Leaching of Ni–Cu–Fe–S converter matte at varying iron endpoints; mineralogical changes and behaviour of Ir, Rh and Ru

Abstract

The Bushveld Igneous Complex in South Africa is a rich source of platinum group elements (PGEs), as well as base metal sulphides. Typical beneficiation routes entail milling and flotation, smelting, matte converting and hydrometallurgical processing of converter matte to selectively recover metal values. The primary focus is on PGE recovery, with the secondary objective of base metals recovery. At the Western Platinum Pty. Ltd. Base Metals Refinery, converter matte typically contains 48% Ni, 29% Cu, 21% S and 0.6–5% Fe by weight, and the major mineral phases have compositions approaching heazlewoodite (Ni3S2), chalcocite (Cu2S) and a Ni–Cu alloy. It has been observed that the iron content of converter matte can have a significant impact on performance of the first stage atmospheric leach, in which the primary goal is to precipitate copper and PGEs from spent electrolyte (via metathesis and cementation reactions) and the secondary goal is the dissolution of nickel.In this work, laboratory scale batch leach tests were carried out with samples of converter matte with varying Fe-endpoints (0.53%, 0.83% and 5.72%), under oxygenated and non-oxygenated conditions, to improve understanding of the effect of the Fe-endpoint.

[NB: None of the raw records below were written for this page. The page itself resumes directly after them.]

At the SevenNet-0 (machine-learned potential) level, orthorhombic ReRh₂ [Cmcm] ((010) plane strained biaxially by +1%) (remark: without LO-TO splitting) shows an ω_max(Γ) of 197 cm-1.

At the PBEsol level, ZnHg3SeTe3 [R3m] (remark: without LO-TO splitting) shows an ω_max(Γ) of 191 cm-1.

According to EAM (force field), Ti2TaMo2 [R-3m] (remark: without LO-TO splitting) has an ω_max(Γ) of 279 cm-1.

According to PET-OMat-S (machine-learned potential), SnGeSiN4 [Imma] (remark: without LO-TO splitting) has an ω_max(Γ) of 784 cm-1.

According to PBEsol, MgTiCu4In2 [P4/mmm] (remark: without LO-TO splitting) has an ω_max(Γ) of 254 cm-1.

According to LDA, rhombohedral BaIrBr₆ [R-3m] (remark: without LO-TO splitting) has an ω_max(Γ) of 243 cm-1.

According to LDA+SOC, cubic AuAt [F-43m] (remark: without LO-TO splitting) has an ω_max(Γ) of 81 cm-1.

According to r²SCAN+D3(BJ), rhombohedral KNbO3 [R3m] (+2% biaxial strain in the (11-20) plane) (remark: without LO-TO splitting) has an ω_max(Γ) of 610 cm-1. As measured, unstrained KNbO3 (R3m) has a highest zone-centre phonon of 600 cm⁻¹ (A1(TO) frequency).

At the PET-OMAD-S (machine-learned potential) level, rhombohedral Zr₂InN [R-3m] (remark: without LO-TO splitting) shows an ω_max(Γ) of 522 cm-1.

According to PET-OMAD-S (machine-learned potential), cubic ScZr₃O [Pm-3m] (remark: without LO-TO splitting) has an ω_max(Γ) of 458 cm-1.

According to LDA, cubic Pd₃Al [Pm-3m] (remark: without LO-TO splitting) has an ω_max(Γ) of 247 cm-1.

According to LDA, L12-ordered AgCu₃ (remark: without LO-TO splitting) has an ω_max(Γ) of 243 cm-1.

At the MACE-MPA-0 (machine-learned potential) level, B19 MoIr [Pmma] (remark: without LO-TO splitting) shows an ω_max(Γ) of 193 cm-1.

According to LDA, cubic Zr₃TaN [Pm-3m] (remark: without LO-TO splitting) has an ω_max(Γ) of 553 cm-1.

At the PBEsol level, trigonal NiAuPb₂ [P-3m1] ((10-10) plane strained biaxially by -3.6%) (remark: without LO-TO splitting) shows an ω_max(Γ) of 245 cm-1.

According to GFN1-xTB (tight binding), tetragonal Ti₄ZrC₄ [I4/m] (remark: without LO-TO splitting) has an ω_max(Γ) of 575 cm-1.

X-ray diffraction and scanning electron microscopy techniques were employed to understand mineralogical changes that take place during leaching. Matte with a higher iron content was characterised by a lower Ni–Cu alloy content than matte with a lower iron content, and the presence of relatively inert pentlandite (NiFe)9S8. Under oxygenated conditions, nickel was leached more readily from low iron matte and copper and PGEs were precipitated more readily onto low iron matte than high iron matte. Under non-oxygenated conditions, copper was precipitated more readily onto the low iron matte and more nickel was leached from a low-iron matte than high iron matte, this can probably be attributed to the presence of the alloy phase in the low iron matte, which galvanically inhibits the metathesis reaction.